July 3, 2008 | National Review Online
The Supreme Court’s Phony Consensus Against Capital Punishment for Child Rape
I wrote an article yesterday describing, among other things, that a major premise of the Supreme Court’s rationale (in Kennedy v. Louisiana) for invalidating Louisiana’s death penalty for child rape was wrong — specifically, there is no national “consensus” disfavoring capital sentencing for that crime. Neither the parties in the case nor the justices realized that, just two years ago, Congress passed a law approving the death penalty for rape under the Uniform Code of Military Justice.
Today the New York Times reports that the Justice Department has confessed error for not ensuring that the Court was aware of the 2006 federal law. (The United States was not a party to the case — a challenge to a state sentencing law — and the Solicitor General did not intervene even though DOJ typically files amicus briefs when important federal interests are at stake, as they were here.)
What is to be done?
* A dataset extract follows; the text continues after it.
["C", 0.8333, 0.6667, 0.4121], ["C", 0.8333, 0.1667, 0.4121], ["Si", 1.0, 0.5, 0.3715], ["Si", 0.1667, 0.8333, 0.3715], ["Si", 0.0, 0.0, 0.3715], ["Si", 0.1667, 0.3333, 0.3715], ["Si", 0.3333, 0.6667, 0.3715], ["Si", 0.3333, 0.1667, 0.3715], ["Si", 0.5, 0.5, 0.3715], ["Si", 0.6667, 0.8333, 0.3715], ["Si", 0.5, 1.0, 0.3715], ["Si", 0.6667, 0.3333, 0.3715], ["Si", 0.8333, 0.6667, 0.3715], ["Si", 0.8333, 0.1667, 0.3715], ["C", 0.1667, 0.6667, 0.358], ["C", 0.3333, 0.0, 0.358], ["C", 0.1667, 0.1667, 0.358], ["C", 0.3333, 0.5, 0.358], ["C", 0.5, 0.8333, 0.358], ["C", 0.5, 0.3333, 0.358], ["C", 0.6667, 0.6667, 0.358], ["C", 0.8333, 0.0, 0.358], ["C", 0.6667, 0.1667, 0.358], ["C", 0.8333, 0.5, 0.358], ["C", 0.0, 0.8333, 0.358], ["C", 0.0, 0.3333, 0.358], ["H", 0.1667, 0.6667, 0.3351], ["H", 0.3333, 0.0, 0.3351], ["H", 0.1667, 0.1667, 0.3351], ["H", 0.3333, 0.5, 0.3351], ["H", 0.5, 0.8333, 0.3351], ["H", 0.5, 0.3333, 0.3351], ["H", 0.6667, 0.6667, 0.3351], ["H", 0.8333, 0.0, 0.3351], ["H", 0.6667, 0.1667, 0.3351], ["H", 0.8333, 0.5, 0.3351], ["H", 0.0, 0.8333, 0.3351], ["H", 0.0, 0.3333, 0.3351], ["Si", 0.0072, 0.502, 0.0004], ["Si", 0.1699, 0.835, 0.0026], ["Si", 0.9987, 0.9959, 0.9976], ["Si", 0.1665, 0.3303, 0.9992], ["Si", 0.331, 0.6636, 0.0023], ["Si", 0.3327, 0.171, 0.9987], ["Si", 0.5012, 0.5021, 0.0019], ["Si", 0.661, 0.8274, 0.9989], ["Si", 0.4978, 0.0012, 0.001], ["Si", 0.6681, 0.3364, 0.0021], ["Si", 0.8348, 0.6677, 0.9989], ["Si", 0.8307, 0.1654, 0.9976], ["C", 0.1683, 0.6677, 0.015], ["C", 0.3344, 0.0051, 0.0137], ["C", 0.1635, 0.1633, 0.0127], ["C", 0.3324, 0.4985, 0.0145], ["C", 0.4978, 0.8335, 0.0133], ["C", 0.5003, 0.3345, 0.0139], ["C", 0.6687, 0.6666, 0.0137], ["C", 0.831, 0.9977, 0.0111], ["C", 0.6665, 0.1671, 0.0131], ["C", 0.8381, 0.5022, 0.0127], ["C", 0.0007, 0.8328, 0.0133], ["C", 0.999, 0.3308, 0.0123], ["Si", 0.1668, 0.6665, 0.0548], ["Si", 0.3336, 0.0018, 0.0541], ["Si", 0.1655, 0.1654, 0.0533], ["Si", 0.3328, 0.4994, 0.0544], ["Si", 0.4996, 0.8333, 0.054], ["Si", 0.4994, 0.3332, 0.0542], ["Si", 0.6675, 0.6668, 0.054], ["Si", 0.8332, 0.9996, 0.0528], ["Si", 0.6669, 0.1666, 0.0538], ["Si", 0.8348, 0.501, 0.0538], ["Si", 0.9997, 0.8334, 0.0538], ["Si", 0.9996, 0.3321, 0.0533], ["C", 0.1667, 0.5, 0.0674], ["C", 0.3333, 0.8333, 0.0674], ["C", 0.1667, 1.0, 0.0674], ["C", 0.3333, 0.3333, 0.0674], ["C", 0.5, 0.6667, 0.0674], ["C", 0.5, 0.1667, 0.0674], ["C", 0.6667, 0.5, 0.0674], ["C", 0.8333, 0.8333, 0.0674], ["C", 0.6667, 1.0, 0.0674], ["C", 0.8333, 0.3333, 0.0674], ["C", 0.0, 0.6667, 0.0674], ["C", 0.0, 0.1667, 0.0674], ["Si", 0.1667, 0.5, 0.1079], ["Si", 0.3333, 0.8333, 0.1079], ["Si", 0.1667, 1.0, 0.1079], ["Si", 0.3333, 0.3333, 0.1079], ["Si", 0.5, 0.6667, 0.1079], ["Si", 0.5, 0.1667, 0.1079], ["Si", 0.6667, 0.5, 0.1079], ["Si", 0.8333, 0.8333, 0.1079], ["Si", 0.6667, 1.0, 0.1079], ["Si", 0.8333, 0.3333, 0.1079], ["Si", 0.0, 0.6667, 0.1079], ["Si", 0.0, 0.1667, 0.1079], ["C", 0.1667, 0.6667, 0.1215], ["C", 0.3333, 0.0, 0.1215], ["C", 0.1667, 0.1667, 0.1215], ["C", 0.3333, 0.5, 0.1215], ["C", 0.5, 0.8333, 0.1215], ["C", 0.5, 0.3333, 0.1215], ["C", 0.6667, 0.6667, 0.1215], ["C", 0.8333, 0.0, 0.1215], ["C", 0.6667, 0.1667, 0.1215], ["C", 0.8333, 0.5, 0.1215], ["C", 0.0, 0.8333, 0.1215], ["C", 0.0, 0.3333, 0.1215], ["Si", 0.1667, 0.6667, 0.1619], ["Si", 0.3333, 0.0, 0.1619], ["Si", 0.1667, 0.1667, 0.1619], ["Si", 0.3333, 0.5, 0.1619], ["Si", 0.5, 0.8333, 0.1619], ["Si", 0.5, 0.3333, 0.1619], ["Si", 0.6667, 0.6667, 0.1619], ["Si", 0.8333, 0.0, 0.1619], ["Si", 0.6667, 0.1667, 0.1619], ["Si", 0.8333, 0.5, 0.1619], ["Si", 0.0, 0.8333, 0.1619], ["Si", 0.0, 0.3333, 0.1619], ["C", 1.0, 0.5, 0.1753], ["C", 0.1667, 0.8333, 0.1753], ["C", 0.0, 0.0, 0.1753], ["C", 0.1667, 0.3333, 0.1753], ["C", 0.3333, 0.6667, 0.1753], ["C", 0.3333, 0.1667, 0.1753], ["C", 0.5, 0.5, 0.1753], ["C", 0.6667, 0.8333, 0.1753], ["C", 0.5, 1.0, 0.1753], ["C", 0.6667, 0.3333, 0.1753], ["C", 0.8333, 0.6667, 0.1753], ["C", 0.8333, 0.1667, 0.1753], ["Si", 1.0, 0.5, 0.2159], ["Si", 0.1667, 0.8333, 0.2159], ["Si", 0.0, 0.0, 0.2159], ["Si", 0.1667, 0.3333, 0.2159], ["Si", 0.3333, 0.6667, 0.2159], ["Si", 0.3333, 0.1667, 0.2159], ["Si", 0.5, 0.5, 0.2159], ["Si", 0.6667, 0.8333, 0.2159], ["Si", 0.5, 1.0, 0.2159], ["Si", 0.6667, 0.3333, 0.2159], ["Si", 0.8333, 0.6667, 0.2159], ["Si", 0.8333, 0.1667, 0.2159], ["C", 0.1667, 0.6667, 0.2294], ["C", 0.3333, 0.0, 0.2294], ["C", 0.1667, 0.1667, 0.2294], ["C", 0.3333, 0.5, 0.2294], ["C", 0.5, 0.8333, 0.2294], ["C", 0.5, 0.3333, 0.2294], ["C", 0.6667,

Well, Louisiana can file a motion for rehearing — Rule 44 of the Supreme Court Rules permit the filing of such a motion within 25 days of the Court’s decision. (It requires a yes-vote from only four justices for the Court to agree to hear a case on certiorari; I don’t know what the protocol is on the more unusual motion for rehearing. Maybe one of our stellar Supreme Court monitors over at Bench Memos knows?) The Times, in any event, reports that Louisiana Governor Bobby Jindal is actively involved in deciding next steps, and I imagine Attorney General Mukasey and Acting Solicitor General Greg Garre are as well.
Speaking of Bench Memos, Cornerites should read the invaluable Matt Franck’s memo from yesterday, assessing this situation. It homes in on what is most outrageous about the Kennedy decision. As I mention above, the “consensus” that was not really a consensus was a major premise of the ruling. It was not the only major premise. Matt elaborates (italics mine):
The citation of what legislatures have and haven’t done is just window dressing for the real ground of decision in these Eighth Amendment “evolving standards of decency” cases—namely, the impulses of the justices themselves. As Justice Kennedy put it, “objective evidence of contemporary values . . . does not end our inquiry. . . . We turn, then, to . . . our own understanding of the Constitution and the rights it secures.”
That’s the nub of it. The democratic choices of the people of a state, or of the country, are being brushed aside on nothing more than the say-so of five lawyers based on their “own understanding of the Constitution.” For my money, it would be worth moving for rehearing simply to demonstrate that the emperor has no clothes. There is no consensus, so let’s see if the five justices are actually willing to tell the people of Louisiana, much the way a parent tells a five-year-old who keeps asking why, “Because we said so.”
UPDATE: I’ve heard from Brothers Whelan (who weighed in from vacation) and Franck (who has a new Bench Memo regarding the latest developments). Both believe it would take the votes of five justices to rehear a case — in contrast to the four required to hear a case on certiorari review. Assuming, as I do, that this is correct, I don’t see Justice Kennedy or one of those who joined his opinion (Justices Stevens, Souter, Ginsburg or Breyer) admitting there should be a reconsideration of what they have wrought.